• **DOCUMENT PASSAGE**

-- Opening Marker --

It is a matchup of dreamers and believers. One organization that has been to the promised land and another clearly built to chart a course there eventually.
With still many hours and column inches to fill before Game 1 is played at Amalie Arena on Wednesday night, there is a danger of
overhyping the championship series. Both teams possess two forwards lines capable of slicing through a defence as if armed with a samurai sword.
In fact, after two low-scoring rounds to begin these Stanley Cup playoffs, the Blackhawks and Lightning have provided us salvation from all of the fretting about a return to the NHL’s dreaded “Dead Puck Era.”
Thank goodness for that.
“You look at their top two lines and their top four D, it’s almost like the Harlem Globetrotters out there at times on the ice the way they can pass it and move,” Stamkos said of the Blackhawks. “You can see that they’ve played together for a while, that core bunch of guys. They know where they are on the ice all the time.”
He could just as easily have been talking about his own team, at least the version we’ve seen through three roller-coaster rounds so far. The Lighting’s top six forwards have scored 45 (of the team’s 55) goals this post-season, an average of 2.5 per game.
That’s a slightly better clip than Chicago’s rotating top-six (2.19 per game) have managed, and it came while facing elite goaltenders Carey Price and Henrik Lundqvist in the last two rounds.
What both coaches must determine in the leadup to Game 1 is how much line matching they want to get involved with. Neither Joel Quenneville nor Jon Cooper have shown much affinity for the practice in earlier rounds — it can disrupt the rhythm on the bench — and if that continues, we’ll likely see plenty of best-on-best.
For example, it could mean Tyler Johnson’s potent triplets against Jonathan Toews and whichever wingers he’s playing with (it was Patrick Kane and Brandon Saad in Game 7 against Anaheim). Should that happen, five of the 10 top goal-scorers in the playoffs would be on the ice at the same time.
“I think it would be an unbelievable challenge,” said Johnson. “(Toews) is a great player; one of those players that you watch and you try to model your game after because he is a complete player and he works extremely hard.
“If that’s a matchup that happens throughout this series, we’re going to have to compete.”
For those without a rooting interest in this Stanley Cup final, that is what makes Chicago vs. Tampa so tantalizing. Neither of these teams has any interest in playing cynical, smothering hockey and neither employs what was once commonly known as a shutdown line.
Instead, we have all kinds of players capable of making plays; two lineups that can create something from nothing.
One team we know a little better because of the major roles Toews and Kane have played in past championship runs. The other we’ve started to learn more about this spring and it has been a grand introduction so far.
Put together, they offer all of the ingredients needed for an exquisite stir fry. We’ll have to see if turns out that way once the heat gets turned up.
While there is bound to be a feeling-out process in the early going of this series, Cooper has made it clear to his players that they can’t afford to be timid against such an accomplished foe: “With the team we’re playing, there’s not enough games to take one off.”
The NHL’s clever marketing campaign for the final is built on the idea of a “name.” As in making one for yourself, and getting it in engraved into the rounded edges of the Stanley Cup.
Even if this Lightning team hasn’t yet managed to accomplish that like Chicago, some of the players are starting to visualize what it might be like.
“There’s definitely the image of you hoisting the Stanley Cup,” said Stamkos. “I mean that’s just natural. As soon as the playoffs start, I think you’re having your pre-game naps thinking about that.”
First they must find a way to slay the Beast.

-- Closing Marker --

• **EXERCISES**
1. According to the article on the Stanley Cup final, at which arena will Game 1 be played?
2. Using the article on the Stanley Cup final, explain in one to three sentences why Cooper has told his players they can't afford to be timid.

• **EXCERPTED RECORDS**

-- Opening Marker --

Calculated properties

At the r2SCAN+rVV10 level, Cu2HgSiS4 in I-42m shows a bulk modulus of 85 GPa.
According to DFT-HSE06, CuZn<sub>2</sub>GaTe<sub>4</sub> in I-42m, tetragonal has a theoretical least direct gap of 1.77 eV.
According to DFT-r2SCAN, distorted-rutile NbO<sub>2</sub> in I4<sub>1</sub>/a, tetragonal has a formation energy of -2.8 eV/atom. In experiments on it, the formation enthalpy is -795.7 kJ/mol (298 K).
At the r2SCAN+rVV10 level, the Cu interstitial (Cu<sub>i</sub>) in ordered Mg<sub>0.2</sub>Zn<sub>0.8</sub>Te in P3m1, trigonal (remark: may include the filling of a band) shows a binding energy of one added Cu atom of -2.33 eV.
At the DFT-r2SCAN level, RbHf<sub>2</sub>Sb<sub>3</sub>O<sub>12</sub> in R-3c, rhombohedral shows a volume of 18 Å³/atom.
At the DFT-r2SCAN level, G-phase Sc<sub>6</sub>Co<sub>16</sub>Si<sub>7</sub> shows a shear modulus of 96 GPa and a Young's modulus of 241 GPa.
According to DFT-PBEsol, cubic ScB<sub>12</sub> has a formation energy of -0.2 eV/atom.
At the r2SCAN+rVV10 level, the Ni<sub>2</sub>Sn (10-12) surface in P6<sub>3</sub>/mmc, hexagonal (no spin) shows a work function of 4.5 eV.
According to DFT-r2SCAN, the N interstitial (N<sub>i</sub>) in Sr<sub>3</sub>Y(BO<sub>3</sub>)<sub>3</sub> in R-3, rhombohedral has a volume that one added N atom takes up of 22.2 Å³ and a change of the cell's net moment with one N atom added of 1 μB.
According to DFT-HSE06, ZnH<sub>2</sub>C<sub>4</sub>O<sub>4</sub> in C2/c, monoclinic has a theoretical band gap of 4.7 eV.
According to r2SCAN+rVV10, delafossite CuScO<sub>2</sub> in R-3m, rhombohedral has a bulk modulus of 153 GPa.
At the r2SCAN+rVV10 level, the Tb<sub>5</sub>Se<sub>6</sub> (20-1) surface in C2/m, monoclinic shows a surface energy of 0.7 J/m2.
At the HSEsol level, ordered MgSn<sub>0.9375</sub>Ge<sub>0.0625</sub>AsP in C2, monoclinic shows a net magnetic moment of 0.0 μB/atom.
According to DFT-r2SCAN, the (100) surface of BaC4O4 in I4/mcm has a surface energy of 0.3 J/m2.
According to HSEsol, Ba<sub>15</sub>CuSn<sub>8</sub>Te<sub>24</sub> in P1, triclinic has a volume of 40 Å³/atom.
According to GW (G₀W₀@r2SCAN), Ba<sub>5</sub>Ga<sub>4</sub>Se<sub>10</sub> in Fmm2, orthorhombic (start: r²SCAN) has a theoretical band gap of 3.4 eV.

{"compound": "Na1 P2 S6 V1", "space_group": "P2/c, #13", "method": "r2SCAN", "volume [Å³ per atom]": 24.1}
{"compound": "rhombohedral CsPbF3", "method": "HSE06+D3", "volume [Å³ per atom]": 21.8, "expt.": "volume 21.84 Å³/atom (diffraction)"}
{"compound": "In1 O4 V1", "space_group": "I-4, #82", "method": "r2SCAN", "volume [Å³ per atom]": 22.8, "expt.": "In1 O4 V1 (Cmcm): volume 13.53 Å³/atom (diffraction)"}
{"compound": "Mg1 O4 Tl1 V1", "space_group": "P31c, #159", "method": "r2SCAN", "volume [Å³ per atom]": 17.3}
{"compound": "O7 Pb2 Sr3", "space_group": "Cmc21, #36", "method": "r2SCAN", "volume [Å³ per atom]": 15.6}
{"compound": "Hf3 Ni2 Ti1", "space_group": "Fd-3m, #227", "method": "r2SCAN", "volume [Å³ per atom]": 17.0}
{"compound": "B3 Gd1 Ir6", "space_group": "P-6, #174", "method": "r2SCAN", "volume [Å³ per atom]": 13.4}
{"compound": "LiCaAs", "space_group": "P63/mmc", "method": "r2SCAN", "volume [Å³ per atom]": 20.7}
{"compound": "Y2Fe9Al8", "space_group": "R-3m", "method": "r2SCAN", "volume [Å³ per atom]": 14.8}
{"compound": "Cu1 Na2 Se4 Ta1", "space_group": "Pma2, #28", "method": "HSE06", "volume [Å³ per atom]": 36.3}
{"compound": "F6 K2 Pd1", "space_group": "P-3m1, #164", "method": "r2SCANh", "volume [Å³ per atom]": 14.4, "expt.": "volume 14.68 Å³/atom (diffraction)"}
{"compound": "F1 O3 V2", "space_group": "P21, #4", "method": "r2SCAN+U", "volume [Å³ per atom]": 10.3}
{"compound": "Ga1 O4 Ta1", "space_group": "P21, #4", "method": "HSEsol", "volume [Å³ per atom]": 10.0}
{"compound": "Ir1 P1 Sb1", "space_group": "Pc, #7", "method": "r2SCAN", "volume [Å³ per atom]": 18.6}
{"compound": "Ge1 S1", "space_group": "R3m, #160", "method": "r2SCAN+rVV10", "volume [Å³ per atom]": 20.6, "expt.": "Ge1 S1 (Pnma): volume 20.54 Å³/atom (diffraction)"}
{"compound": "L10 NbIr", "method": "PBE", "volume [Å³ per atom]": 16.1, "expt.": "volume 15.66 Å³/atom (diffraction)"}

Calculated properties

Crystal	Space group	Functional	ΔHf [eV/atom]
cubic RbMoO3	Pm-3m	r2SCAN+rVV10	-2.20
Ba2Zr2Al7As	P-3m1	PBEsol	-0.44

-- Closing Marker --

• **SOLUTIONS IN ORDER**
1. Amalie Arena.

2. They are up against a very accomplished foe. As Cooper puts it, with the team they are playing, "there's not enough games to take one off."